Task instructions:
Copy out all the entries exactly.

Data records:
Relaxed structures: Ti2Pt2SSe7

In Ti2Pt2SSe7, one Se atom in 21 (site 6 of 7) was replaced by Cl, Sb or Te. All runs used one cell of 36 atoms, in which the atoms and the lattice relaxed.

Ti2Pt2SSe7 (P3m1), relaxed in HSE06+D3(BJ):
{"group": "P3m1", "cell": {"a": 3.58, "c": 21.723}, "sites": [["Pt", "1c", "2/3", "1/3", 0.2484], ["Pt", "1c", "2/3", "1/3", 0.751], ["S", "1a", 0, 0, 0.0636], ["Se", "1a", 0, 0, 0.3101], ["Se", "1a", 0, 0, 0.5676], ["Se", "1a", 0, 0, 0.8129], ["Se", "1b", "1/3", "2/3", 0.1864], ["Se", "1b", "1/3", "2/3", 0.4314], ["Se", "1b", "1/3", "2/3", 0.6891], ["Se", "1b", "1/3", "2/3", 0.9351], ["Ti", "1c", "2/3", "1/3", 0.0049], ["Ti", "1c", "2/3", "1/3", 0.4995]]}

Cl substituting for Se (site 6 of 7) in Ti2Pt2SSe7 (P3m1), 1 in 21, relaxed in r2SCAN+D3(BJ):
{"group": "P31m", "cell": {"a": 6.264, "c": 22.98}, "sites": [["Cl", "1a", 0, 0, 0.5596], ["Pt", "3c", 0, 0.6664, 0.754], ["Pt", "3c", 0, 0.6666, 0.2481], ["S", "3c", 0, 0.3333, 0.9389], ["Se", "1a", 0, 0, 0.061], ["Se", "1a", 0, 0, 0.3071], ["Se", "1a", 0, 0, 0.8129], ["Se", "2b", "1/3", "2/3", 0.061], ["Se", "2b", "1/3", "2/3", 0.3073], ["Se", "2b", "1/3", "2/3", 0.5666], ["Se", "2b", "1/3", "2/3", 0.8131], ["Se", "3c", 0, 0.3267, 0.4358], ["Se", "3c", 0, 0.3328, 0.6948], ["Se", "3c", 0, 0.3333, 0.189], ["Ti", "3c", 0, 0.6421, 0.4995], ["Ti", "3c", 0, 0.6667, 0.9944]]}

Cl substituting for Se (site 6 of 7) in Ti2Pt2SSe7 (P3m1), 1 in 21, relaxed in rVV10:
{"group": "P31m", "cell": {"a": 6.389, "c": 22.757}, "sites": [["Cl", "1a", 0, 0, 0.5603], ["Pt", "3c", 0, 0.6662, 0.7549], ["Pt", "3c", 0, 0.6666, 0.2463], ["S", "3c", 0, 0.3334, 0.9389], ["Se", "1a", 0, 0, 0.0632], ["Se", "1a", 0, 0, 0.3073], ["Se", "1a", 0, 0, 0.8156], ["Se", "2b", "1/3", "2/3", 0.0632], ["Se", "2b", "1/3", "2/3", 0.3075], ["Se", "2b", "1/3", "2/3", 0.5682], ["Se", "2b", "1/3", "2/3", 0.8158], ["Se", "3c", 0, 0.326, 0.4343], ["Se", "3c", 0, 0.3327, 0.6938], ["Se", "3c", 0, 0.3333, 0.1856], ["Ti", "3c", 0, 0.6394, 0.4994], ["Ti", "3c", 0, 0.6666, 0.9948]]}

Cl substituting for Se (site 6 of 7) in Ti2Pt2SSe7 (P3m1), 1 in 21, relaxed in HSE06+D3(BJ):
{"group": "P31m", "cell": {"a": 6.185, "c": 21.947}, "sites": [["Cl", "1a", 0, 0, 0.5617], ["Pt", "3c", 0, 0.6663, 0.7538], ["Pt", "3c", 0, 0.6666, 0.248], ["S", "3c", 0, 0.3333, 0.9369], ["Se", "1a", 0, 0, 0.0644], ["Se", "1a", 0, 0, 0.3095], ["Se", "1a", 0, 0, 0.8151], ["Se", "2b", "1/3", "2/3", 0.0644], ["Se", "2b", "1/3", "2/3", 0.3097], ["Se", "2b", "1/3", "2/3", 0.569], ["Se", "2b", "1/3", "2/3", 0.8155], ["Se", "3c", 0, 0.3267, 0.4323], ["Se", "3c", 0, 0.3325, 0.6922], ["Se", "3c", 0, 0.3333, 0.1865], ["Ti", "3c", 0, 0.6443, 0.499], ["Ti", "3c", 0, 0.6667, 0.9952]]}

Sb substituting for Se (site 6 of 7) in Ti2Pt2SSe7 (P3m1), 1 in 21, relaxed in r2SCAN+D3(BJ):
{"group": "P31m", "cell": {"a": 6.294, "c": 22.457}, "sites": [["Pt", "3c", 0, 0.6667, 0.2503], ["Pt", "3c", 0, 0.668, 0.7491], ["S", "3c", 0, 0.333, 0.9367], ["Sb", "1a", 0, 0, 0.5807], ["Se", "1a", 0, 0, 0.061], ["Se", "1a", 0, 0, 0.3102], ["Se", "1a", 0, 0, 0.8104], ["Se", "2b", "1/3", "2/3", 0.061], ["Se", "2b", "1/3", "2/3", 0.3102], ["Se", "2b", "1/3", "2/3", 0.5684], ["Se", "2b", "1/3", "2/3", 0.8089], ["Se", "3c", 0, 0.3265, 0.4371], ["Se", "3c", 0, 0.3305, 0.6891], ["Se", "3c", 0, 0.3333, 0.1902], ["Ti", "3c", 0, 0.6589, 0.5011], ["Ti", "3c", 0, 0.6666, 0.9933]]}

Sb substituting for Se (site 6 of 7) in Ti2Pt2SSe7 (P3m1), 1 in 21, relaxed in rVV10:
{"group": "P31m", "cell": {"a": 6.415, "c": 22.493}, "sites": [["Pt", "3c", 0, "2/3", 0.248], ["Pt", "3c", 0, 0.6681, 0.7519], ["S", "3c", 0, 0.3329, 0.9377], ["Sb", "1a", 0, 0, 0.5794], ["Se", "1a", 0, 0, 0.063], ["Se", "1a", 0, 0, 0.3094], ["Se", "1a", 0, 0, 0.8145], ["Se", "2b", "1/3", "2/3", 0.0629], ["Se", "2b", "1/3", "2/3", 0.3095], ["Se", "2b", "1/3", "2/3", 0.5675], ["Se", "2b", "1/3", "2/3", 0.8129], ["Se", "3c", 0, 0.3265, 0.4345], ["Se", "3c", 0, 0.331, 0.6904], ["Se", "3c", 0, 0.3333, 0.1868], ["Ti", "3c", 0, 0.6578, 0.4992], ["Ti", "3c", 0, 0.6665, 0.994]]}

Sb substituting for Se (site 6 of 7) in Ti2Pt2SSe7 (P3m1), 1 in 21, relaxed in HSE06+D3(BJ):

Exercise result:
Relaxed structures: Ti2Pt2SSe7

In Ti2Pt2SSe7, one Se atom in 21 (site 6 of 7) was replaced by Cl, Sb or Te. All runs used one cell of 36 atoms, in which the atoms and the lattice relaxed.

Ti2Pt2SSe7 (P3m1), relaxed in HSE06+D3(BJ):
{"group": "P3m1", "cell": {"a": 3.58, "c": 21.723}, "sites": [["Pt", "1c", "2/3", "1/3", 0.2484], ["Pt", "1c", "2/3", "1/3", 0.751], ["S", "1a", 0, 0, 0.0636], ["Se", "1a", 0, 0, 0.3101], ["Se", "1a", 0, 0, 0.5676], ["Se", "1a", 0, 0, 0.8129], ["Se", "1b", "1/3", "2/3", 0.1864], ["Se", "1b", "1/3", "2/3", 0.4314], ["Se", "1b", "1/3", "2/3", 0.6891], ["Se", "1b", "1/3", "2/3", 0.9351], ["Ti", "1c", "2/3", "1/3", 0.0049], ["Ti", "1c", "2/3", "1/3", 0.4995]]}

Cl substituting for Se (site 6 of 7) in Ti2Pt2SSe7 (P3m1), 1 in 21, relaxed in r2SCAN+D3(BJ):
{"group": "P31m", "cell": {"a": 6.264, "c": 22.98}, "sites": [["Cl", "1a", 0, 0, 0.5596], ["Pt", "3c", 0, 0.6664, 0.754], ["Pt", "3c", 0, 0.6666, 0.2481], ["S", "3c", 0, 0.3333, 0.9389], ["Se", "1a", 0, 0, 0.061], ["Se", "1a", 0, 0, 0.3071], ["Se", "1a", 0, 0, 0.8129], ["Se", "2b", "1/3", "2/3", 0.061], ["Se", "2b", "1/3", "2/3", 0.3073], ["Se", "2b", "1/3", "2/3", 0.5666], ["Se", "2b", "1/3", "2/3", 0.8131], ["Se", "3c", 0, 0.3267, 0.4358], ["Se", "3c", 0, 0.3328, 0.6948], ["Se", "3c", 0, 0.3333, 0.189], ["Ti", "3c", 0, 0.6421, 0.4995], ["Ti", "3c", 0, 0.6667, 0.9944]]}

Cl substituting for Se (site 6 of 7) in Ti2Pt2SSe7 (P3m1), 1 in 21, relaxed in rVV10:
{"group": "P31m", "cell": {"a": 6.389, "c": 22.757}, "sites": [["Cl", "1a", 0, 0, 0.5603], ["Pt", "3c", 0, 0.6662, 0.7549], ["Pt", "3c", 0, 0.6666, 0.2463], ["S", "3c", 0, 0.3334, 0.9389], ["Se", "1a", 0, 0, 0.0632], ["Se", "1a", 0, 0, 0.3073], ["Se", "1a", 0, 0, 0.8156], ["Se", "2b", "1/3", "2/3", 0.0632], ["Se", "2b", "1/3", "2/3", 0.3075], ["Se", "2b", "1/3", "2/3", 0.5682], ["Se", "2b", "1/3", "2/3", 0.8158], ["Se", "3c", 0, 0.326, 0.4343], ["Se", "3c", 0, 0.3327, 0.6938], ["Se", "3c", 0, 0.3333, 0.1856], ["Ti", "3c", 0, 0.6394, 0.4994], ["Ti", "3c", 0, 0.6666, 0.9948]]}

Cl substituting for Se (site 6 of 7) in Ti2Pt2SSe7 (P3m1), 1 in 21, relaxed in HSE06+D3(BJ):
{"group": "P31m", "cell": {"a": 6.185, "c": 21.947}, "sites": [["Cl", "1a", 0, 0, 0.5617], ["Pt", "3c", 0, 0.6663, 0.7538], ["Pt", "3c", 0, 0.6666, 0.248], ["S", "3c", 0, 0.3333, 0.9369], ["Se", "1a", 0, 0, 0.0644], ["Se", "1a", 0, 0, 0.3095], ["Se", "1a", 0, 0, 0.8151], ["Se", "2b", "1/3", "2/3", 0.0644], ["Se", "2b", "1/3", "2/3", 0.3097], ["Se", "2b", "1/3", "2/3", 0.569], ["Se", "2b", "1/3", "2/3", 0.8155], ["Se", "3c", 0, 0.3267, 0.4323], ["Se", "3c", 0, 0.3325, 0.6922], ["Se", "3c", 0, 0.3333, 0.1865], ["Ti", "3c", 0, 0.6443, 0.499], ["Ti", "3c", 0, 0.6667, 0.9952]]}

Sb substituting for Se (site 6 of 7) in Ti2Pt2SSe7 (P3m1), 1 in 21, relaxed in r2SCAN+D3(BJ):
{"group": "P31m", "cell": {"a": 6.294, "c": 22.457}, "sites": [["Pt", "3c", 0, 0.6667, 0.2503], ["Pt", "3c", 0, 0.668, 0.7491], ["S", "3c", 0, 0.333, 0.9367], ["Sb", "1a", 0, 0, 0.5807], ["Se", "1a", 0, 0, 0.061], ["Se", "1a", 0, 0, 0.3102], ["Se", "1a", 0, 0, 0.8104], ["Se", "2b", "1/3", "2/3", 0.061], ["Se", "2b", "1/3", "2/3", 0.3102], ["Se", "2b", "1/3", "2/3", 0.5684], ["Se", "2b", "1/3", "2/3", 0.8089], ["Se", "3c", 0, 0.3265, 0.4371], ["Se", "3c", 0, 0.3305, 0.6891], ["Se", "3c", 0, 0.3333, 0.1902], ["Ti", "3c", 0, 0.6589, 0.5011], ["Ti", "3c", 0, 0.6666, 0.9933]]}

Sb substituting for Se (site 6 of 7) in Ti2Pt2SSe7 (P3m1), 1 in 21, relaxed in rVV10:
{"group": "P31m", "cell": {"a": 6.415, "c": 22.493}, "sites": [["Pt", "3c", 0, "2/3", 0.248], ["Pt", "3c", 0, 0.6681, 0.7519], ["S", "3c", 0, 0.3329, 0.9377], ["Sb", "1a", 0, 0, 0.5794], ["Se", "1a", 0, 0, 0.063], ["Se", "1a", 0, 0, 0.3094], ["Se", "1a", 0, 0, 0.8145], ["Se", "2b", "1/3", "2/3", 0.0629], ["Se", "2b", "1/3", "2/3", 0.3095], ["Se", "2b", "1/3", "2/3", 0.5675], ["Se", "2b", "1/3", "2/3", 0.8129], ["Se", "3c", 0, 0.3265, 0.4345], ["Se", "3c", 0, 0.331, 0.6904], ["Se", "3c", 0, 0.3333, 0.1868], ["Ti", "3c", 0, 0.6578, 0.4992], ["Ti", "3c", 0, 0.6665, 0.994]]}

Sb substituting for Se (site 6 of 7) in Ti2Pt2SSe7 (P3m1), 1 in 21, relaxed in HSE06+D3(BJ):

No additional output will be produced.